Unlike her peers, Maggie was driven more by her own insatiable curiosity than by grades. Even so, she built a compelling resume of achievements, including earning all A's, boasting stellar extracurriculars, and scoring 1580 out of 1600 on the SAT’s. Which is why it came as a surprise when Maggie hadn’t been accepted anywhere by early April. 

 

After much stress and self-doubt, her first acceptance letter finally came – from Brandeis. It didn’t offer the cosmopolitan adventure she longed for, but it was her only U.S. option. So she felt obligated to make the best of it. 

 

With the encouragement of her school advisers, Maggie put down the deposit.

 

“I went to [Brandeis’s] Accepted Students Day and that did not help matters. I hated the architecture. I hated the suburb of Waltham. I was shocked by how elementary the expectations were concerning living independently and operating independently. The Dean of Students said ‘Hey everybody, we understand making the transition to college can be hard, but don't worry, we have these individual classes in the first week where we teach you all how to do your laundry’ and I was like, ‘What?’”

 

“Ultimately, that visit helped me understand why I needed to go to London.” 

 

Thankfully, London came calling. Maggie was accepted to all but one of her U.K. schools and chose to enroll in King’s College.

 

Maggie’s arrival in London immediately reminded her that she had chosen the harder path. There were zero orientation events for new students. Her dormitory apartment had a bed frame, mattress, desk and chair – and nothing else. Her first task was to find someplace to buy a pot and pan so she could eat, and a pillow.

 

She knocked on random doors to introduce herself to her classmates, who hailed from other European countries in addition to the U.K. This wasn’t Exeter. “There's so much great socioeconomic diversity. One [of my roommates] is first generation, and both of them are supporting themselves through college, paying for everything, and I really, really appreciate that kind of richness of experience. Life feels realer and connections feel more meaningful, you know? There's less privilege and there's much more diversity of thought and lived experience.”

 

Her whole life, Maggie’s been a fish out of water, longing for a larger pond to explore. Finally, she had found a place where she wasn’t the most unconventionally dressed, or the most left-wing thinker, or the only one who could recite every piece of Shakespeare’s from start to finish. 

 

“There’s just nothing better. Everyone’s so interesting.... Everybody’s got a million things going on. For example, my friend Tom, he designs the lights for West End shows and he’s also a computer science major at the top of his class. And there's always something to do in London, always some people to meet up with, always a new show to go to, always a new pub to try or a friend who wants to take you over for dinner. It feels designed to suit me.”

 

A bachelor’s degree in the British higher education system takes only three years, so Maggie is now working on her next life transition.

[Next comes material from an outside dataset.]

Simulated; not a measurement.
{"formula": "Zr3Pd2ZnAl3", "space_group": "P-62m", "property": "optical response and colour of a metal", "method": {"name": "r²SCAN", "program": "dft", "known_error": "In our tests on 21 metals, its reflectance near 633 nm missed the measured one by 4 percentage points in the median, but by 19 to 28 in copper, TiN and AuAl₂, and in an earlier test by 38 in VN."}, "notes": ["The spectrum is that of independent particles, without local fields or spin–orbit coupling. The free electrons' damping isn't calculated, but taken as 0.1 eV. The transitions between bands are smeared by 0.1 eV, and their lifetimes, which would smooth peaks and dips, are left out.", "A reflectance is a flat surface's at normal incidence, and the colour is that of its mirror reflection in daylight. They and ε are means over polarisations. The film is free-standing and has that mean ε, and the sunlight is AM1.5G. The sphere is far smaller than the wavelength, and a value for a range is a mean over photon energy.", "The lowest plasmon is taken as the first energy at which ε₁ rises through zero with an ε₂ under 2, or under 5 if that zero is sharp. The strongest peak of energy loss can lie far higher. Over 8 eV ε₁ often grazes zero, so the plasmon can be many eV wide, and another zero could have counted. Its energy hasn't been tested against measurement."], "structure": {"cell": {"a": 7.348, "c": 3.388}, "sites": [["Zr", "3f", 0.3851, 0, 0], ["Pd", "2d", "1/3", "2/3", 0.5], ["Zn", "1a", 0, 0, 0], ["Al", "3g", 0.7283, 0, 0.5]], "relaxed_in": "r²SCAN", "starting_structure": "a calculated one from the Alexandria database"}, "values": {"unscreened_plasma_energy_of_free_electrons_eV": 3.12, "least_unscreened_plasma_energy_over_polarisations_eV": 2.76, "polarisation_of_plasmon_and_onset": "along c", "lowest_plasmon_eV": 14.72, "interband_onset_eV": null, "reflectance_percent": {"450 nm": 56, "550 nm": 55, "633 nm": 59, "650 nm": 60}, "permittivity_at_633_nm": {"ε1": -2.5, "ε2": 22}, "interband_ε2": {"0.5 eV": 40, "0.75 eV": 37, "1 eV": 43, "1.25 eV": 47, "1.5 eV": 30, "2 eV": 22, "3 eV": 13, "5 eV": 9.6}, "plasmonic_quality_−ε1/ε2_at_633_nm": 0.11, "colour_CIELAB": {"L*": 79, "a*": 2, "b*": 0, "C*": 2}, "sunlight_absorbed_by_an_opaque_piece_percent": 41, "daylight_through_a_10_nm_film_percent": 22, "width_of_hyperbolic_range_eV": 0.0, "absorption_of_a_small_sphere_in_water_um2_per_um3": {"400 to 700 nm": 15, "700 to 1350 nm": 3.8}, "mean_interband_ε2_from_800_to_2500_nm": 39}, "ground_state": {"method": "r²SCAN", "program": "dft", "energy_above_hull_meV_per_atom": 95, "magnetic_order": "none"}, "notes_on_the_results": {"notes": ["The free electrons' plasma energy is 3.12 eV (2.8 across c and 3.7 along c). The plasmon is given for light polarised along c, where the crystal conducts best. That polarisation's ε₁ first rises through zero at 0.65 eV, but with an ε₂ of 38 that is too damped to count as a plasmon. The lowest zero that is sharp, or has little loss, is the plasmon at 14.72 eV.", "For light polarised along c, the ε₂ of the transitions between bands is already over 1 at 0.3 eV, the lowest energy that is looked at, so no onset is given. A clear window, in which it stays under 1 just above the plasmon, is looked for only where the plasmon lies under 5 eV.", "At 633 nm, by axis, ε is 0.31 + 25i across c and −8.2 + 17i along c. Depending on the polarisation, it reflects 57% across c and 62% along c, a contrast of 5 points.", "The absorption of a small sphere of it in water has no strong, clear peak between 0.5 and 5 eV, but rises to 55 μm² per μm³ by 5 eV. The sphere's plasmon needs ε₁ near −3.5 and a small ε₂.", "From 1.26 eV to 1.99 eV, ε₁ is negative for one polarisation and positive for another, and that is the widest of several such stretches. But to count as hyperbolic it has to be larger in size than ε₂ in both, and no such range is 0.05 eV wide. Within that stretch it comes nearest at 1.56 eV, where ε is 6.4 + 29i across c and −20 + 31i along c."]}, "run_times": {"this_property": ["r²SCAN single point with independent-particle optics (9 atoms, 468 k-points, 121 bands, k·p interpolation between the k-points): 89 s on 4 vCPUs (AMD EPYC)."]}}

She is studying for the LSAT and plans to attend law school to prepare for a career in politics and government. As she contemplates her third round of applying to schools, Maggie is introspective. “The first time was about academics, the second time was about social life. I think the third time I undergo this process, I'm trying to synthesize those elements. So I'm really excited about this round.”

 

Even though she will most likely return to the U.S. for her next phase, Maggie will bring some 

hard-earned perspective. “It's important to take care of the whole person inside you. You shouldn't feel bad about making choices that are going to fulfill your… intellectual quest but also who you are as a human being and what you need to thrive.”